CT: Technically, we tested the limits of the Aquaforces by treating water with very high turbidity, up to 750-800 ntu! But our biggest difficulty was managing a problem of chloramines, from buffalo dung used as fertiliser in the fields before the floods. To solve the problem quickly, adjust the treatment and obtain quality water, we were able to rely on Veolia teams specialised in the subject, in France, who responded to us in a responsive manner. This is a real opportunity: having such easy access to proven expertise is a powerful lever for efficiency when you are in the field.

Cédric Thévenot, a Veoliaforce volunteer, left for Mozambique in 2019 during an intervention by the Veolia Foundation in partnership with the French Red Cross.

How have the Pakistanis received these water treatment plants?

CT: A lot of curiosity and a real understanding of the need to drink treated water. It has to be said that between the brown water that we treat and what comes out of the Aquaforce, the effect is amazing.

What was the organisation, with Médecins Sans Frontières, on the ground?

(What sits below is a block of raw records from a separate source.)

{"compound": "Ba3FeIn3Ga2", "space_group": "P-62m", "method": "ML-DFT-r2SCAN", "estimated bandgap [eV]": 0.00}
{"compound": "Ca2HfTaOs4", "space_group": "I4/mmm", "method": "ML-DFT-PBEsol", "resistivity ρ at 300 K [μΩ cm]": 10.5}
{"compound": "GaAs with an amorphous Y0.9Al0.1S1.5 overlayer", "method": "ML-r2SCAN with hybrid band edges", "remark": "a learned potential made the glass; this method failed a lab check", "conduction band offset (barrier for electrons) [eV]": 1.18}
{"compound": "Eu3Hf3Sb4", "space_group": "Pmma", "method": "ML-DFT-r2SCAN", "unscreened plasma frequency [eV]": 1.64}
{"compound": "MoB2Se4", "space_group": "P-6m2", "system": "(10-10) face", "method": "ML-r2SCAN+rVV10", "γ_surf [J m-2]": 1.18}
{"compound": "ErRh4Mn8", "space_group": "I4/mmm", "system": "(111) face", "method": "ML-DFT-r2SCAN", "γ_surf [J m-2]": 1.86}
{"compound": "amorphous SiO2–HfO2 dielectric stack incorporating a layer of C–Y–O with cation fractions of 75% C and 25% Y", "method": "ML-DFT-r2SCAN", "remark": "a learned potential made the glass; this method failed a lab check; the HfO2 is largely crystalline", "ΔVt [V]": -0.505}
{"compound": "potassium sodium hexafluorosilicate", "space_group": "P321", "method": "ML-DFT-r2SCAN", "remark": "without LO-TO splitting", "highest-frequency Γ mode without LO–TO splitting [1/cm]": 747}
{"compound": "Fm-3m Ir(111) contact to P-31m CdAs2O6(10-10)", "method": "ML-r2SCAN+rVV10 with HSE06 band edges", "remark": "this method failed a lab check", "n-type Schottky barrier [eV]": 0.76}
{"compound": "NbN–CdSe(10-10) interface", "method": "ML-DFT-r2SCAN", "interfacial energy [J m-2]": 0.23}
{"compound": "Ho4W11Ga18", "space_group": "I4/mmm", "system": "(116) face", "method": "ML-r2SCAN+rVV10", "WF [eV]": 4.26}
{"compound": "Al(001) in contact with BaSO4(001)", "method": "ML-r2SCAN+rVV10", "remark": "this method failed a lab check", "ideal work of separation [J m-2]": 0.36}
{"compound": "RhSb on AlN(10-10)", "method": "ML-DFT-r2SCAN", "interfacial energy [J m-2]": 2.46}
{"compound": "strontium gallate", "space_group": "Pnma", "system": "magnesium-on-gallium substitution", "method": "ML-r2SCAN with HSE06 band edges", "remark": "further charges may be stable", "(0/-1) defect level above the top of the valence band [eV]": 1.09}
{"compound": "CaGa2B2O7", "space_group": "Cmcm", "method": "ML-DFT-r2SCAN", "rigidity modulus [GPa]": 42.6}
{"compound": "Co65P21Zr14 metallic glass", "method": "ML-DFT-r2SCAN", "remark": "a learned potential made the glass", "density [g/cm^3]": 7.72}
Values estimated by a neural network (not calculations):

ML-r²SCAN+U run on monoclinic CoFeAs4O12 [C2/c, #15] (remark: without LO-TO splitting) finished: highest phonon wavenumber at q = 0 (without LO–TO splitting) = 938 cm⁻¹
ML-DFT-r2SCAN run on triclinic La4RhSi5O18 [P1, #1] (remark: without LO-TO splitting) finished: highest phonon wavenumber at q = 0 (without LO–TO splitting) = 1062 cm⁻¹
ML-DFT-r2SCAN run on orthorhombic PtAu2MoO6 [Pbcm, #57] (remark: without LO-TO splitting) finished: highest phonon wavenumber at q = 0 (without LO–TO splitting) = 857 cm⁻¹
ML-r²SCAN+U run on orthorhombic K3Cu2MgF9 [Pmmm, #47] (remark: without LO-TO splitting) finished: highest phonon wavenumber at q = 0 (without LO–TO splitting) = 555 cm⁻¹
ML-r²SCAN+rVV10 run on trigonal BeSiTeAl [P3m1, #156] (remark: without LO-TO splitting) finished: highest phonon wavenumber at q = 0 (without LO–TO splitting) = 547 cm⁻¹
ML-r²SCAN+U run on monoclinic RaUTlV4WO14 [P2_1/c, #14] (remark: without LO-TO splitting) finished: highest phonon wavenumber at q = 0 (without LO–TO splitting) = 918 cm⁻¹
ML-DFT-r2SCAN run on trigonal La2O3 [P-3m1, #164] (remark: without LO-TO splitting) finished: highest phonon wavenumber at q = 0 (without LO–TO splitting) = 437 cm⁻¹
ML-r²SCAN+rVV10 run on monoclinic BaAgBiS3 [P2_1/m, #11] (remark: without LO-TO splitting) finished: highest phonon wavenumber at q = 0 (without LO–TO splitting) = 260 cm⁻¹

## tetragonal Cu1 In2 Li1 Te4 (No. 82)
ML-r2SCAN results
highest longitudinal phonon frequency at gamma: 318 cm-1

## tetragonal As1 Ga1 Ni2 Ti2 (No. 122)
ML-r2SCAN results
highest longitudinal phonon frequency at gamma: 319 cm-1

## tetragonal LiGaO2 (lithium gallium oxide) (No. 92)
ML-r2SCAN results
highest longitudinal phonon frequency at gamma: 800 cm-1

## orthorhombic Al2 Ga2 S3 Se3 (No. 62)
ML-r2SCAN+rVV10 results
highest longitudinal phonon frequency at gamma: 482 cm-1

## orthorhombic Cd1 Cs1 In1 O3 (No. 63)
ML-r2SCAN+rVV10 results
highest longitudinal phonon frequency at gamma: 599 cm-1

## tetragonal Cr2 F8 Ge1 (No. 121)
ML-r2SCAN+U results
highest longitudinal phonon frequency at gamma: 657 cm-1

## rhombohedral S1 Se3 Zn4 (No. 160)
ML-r2SCAN results
highest longitudinal phonon frequency at gamma: 319 cm-1

## ScTaO4 (P2/c)
ML-r2SCAN results
highest longitudinal phonon frequency at gamma: 844 cm-1

## orthorhombic N3 Na1 Si2 (No. 36)
ML-r2SCAN results
highest longitudinal phonon frequency at gamma: 1193 cm-1

## orthorhombic Mg1 N4 W1 Zn2 (No. 31)
ML-r2SCAN results
highest longitudinal phonon frequency at gamma: 903 cm-1

## tetragonal F8 Hg1 Sr1 Zn2 (No. 82)
ML-r2SCAN results
highest longitudinal phonon frequency at gamma: 496 cm-1

## monoclinic Bi2 Eu1 F8 (No. 12)
ML-r2SCAN+U+rVV10 results
highest longitudinal phonon frequency at gamma: 434 cm-1

## triclinic Be2 Cs1 H3 Na2 P2 (No. 2)
ML-r2SCAN results
highest longitudinal phonon frequency at gamma: 2074 cm-1

## monoclinic Ag1 K4 O4 P1 (No. 11)
ML-r2SCAN results
highest longitudinal phonon frequency at gamma: 1051 cm-1

## triclinic Hf1 Ni2 O4 (No. 1)
ML-r2SCAN+U results
highest longitudinal phonon frequency at gamma: 701 cm-1

## triclinic Br3 Cl3 Co1 Cs2 Rb1 (No. 1)
ML-r2SCAN+U+rVV10 results
highest longitudinal phonon frequency at gamma: 308 cm-1

## monoclinic F8 Mn3 (No. 9)
ML-r2SCAN+U results
highest longitudinal phonon frequency at gamma: 649 cm-1

## trigonal F18 Sb3 Tl1 (No. 147)
ML-r2SCAN+rVV10 results
highest longitudinal phonon frequency at gamma: 716 cm-1

## rhombohedral H6 O6 Rb3 Sc1 (No. 167)
ML-r2SCAN+U results
highest longitudinal phonon frequency at gamma: 3778 cm-1

## orthorhombic Ni2 O7 Tl1 Y1 (No. 74)
ML-r2SCAN+U results
highest longitudinal phonon frequency at gamma: 697 cm-1

## RbSmMo2O8 (Pbcn)
ML-r2SCAN+rVV10 results
highest longitudinal phonon frequency at gamma: 979 cm-1

## orthorhombic Gd2 Hf1 O5 (No. 62)
ML-r2SCAN results
highest longitudinal phonon frequency at gamma: 769 cm-1

## orthorhombic F5 Ga4 O3 (No. 46)
ML-r2SCAN+U results
highest longitudinal phonon frequency at gamma: 799 cm-1

## monoclinic H2 P1 Rb1 Zn2 (No. 14)
ML-r2SCAN results
highest longitudinal phonon frequency at gamma: 1644 cm-1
Predictions of a model fitted to DFT for materials that may not exist

Crystal & Symmetry & Theory & Predicted band gap [eV] \\
\hline
K3TaTeSe3 & R3m & ML-r²SCAN & 2.28 \\
CuSi2O5 & Pnma & ML-r²SCAN+U & 2.80 \\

Within ML-HSE06, SnRbCsS₃ [C2/m, monoclinic] is found to have an estimated band gap of 3.42 eV.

ML estimates (not simulated directly):

Calculations on C12H8Cl2O9P2VZn2 (P-1) with ML-r²SCAN+rVV10 yield an electron effective mass of 13 m_e. With ML-r2SCAN, we obtain for AgLiF4 (C2/c) an electron effective mass of 5 m_e. Calculations on Cs2CaEuSb2 (P-4m2) with ML-r²SCAN+rVV10 yield an electron effective mass of 0.5 m_e. Calculations on La6ScInAg2Ge2S16 (P2_1/m) with ML-r2SCAN yield an electron effective mass of 1.5 m_e. Calculations on La2BaFeO6 (P-1) with ML-r²SCAN+U yield an electron effective mass of 4 m_e. Calculations on K6VCl8 (R-3c) with ML-r²SCAN+U+rVV10 yield an electron effective mass of 3 m_e. Calculations on KCrSnO4 (Pm) with ML-r2SCAN yield an electron effective mass of 0.6 m_e. With ML-r2SCAN, we obtain for K3YF6 (Fm-3m) an electron effective mass of 0.6 m_e. With ML-r2SCAN, we obtain for CuHfSnO5 (P2_1/c) an electron effective mass of 9 m_e. Calculations on Be3TeSe2 (Imm2) with ML-r²SCAN+rVV10 yield an electron effective mass of 0.4 m_e. With ML-r²SCAN+U, we obtain for MgV2SiO8 (I-42d) an electron effective mass of 4 m_e. Calculations on BaBi(AgF4)F6 (Pnma) with ML-r2SCAN yield an electron effective mass of 10 m_e. Calculations on CaBaTcH6 (P-42_1m) with ML-r2SCAN yield an electron effective mass of 3 m_e. With ML-r2SCAN, we obtain for ScSiO2N (P6_3cm) an electron effective mass of 2.3 m_e. Calculations on BaMgSnF7 (Pnma) with ML-r²SCAN+U yield an electron effective mass of 6 m_e. Calculations on MnAl2Sb2Te (P3m1) with ML-r²SCAN+rVV10 yield an electron effective mass of 1.1 m_e.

CT: There was a double challenge: to get these wells working again - a mission carried out by Médecins Sans Frontières (MSF) - and, during the work, to supply the population with water, which is our core business. We deployed two Aquaforces 2000 in total coordination with MSF. We then had to make sure that this system for disinfecting wells and producing drinking water would work after we left. For a week, we trained Pakistanis recruited by MSF to operate the Aquaforces, i.e. to deploy, produce, check the quality of the water, deal with chemical problems, etc.

Culturally, how did you feel about this mission?

CT: It's obviously very different from our European life and that's why I'm a Veoliaforce volunteer: to discover, through access to water, other cultures and other perceptions of life.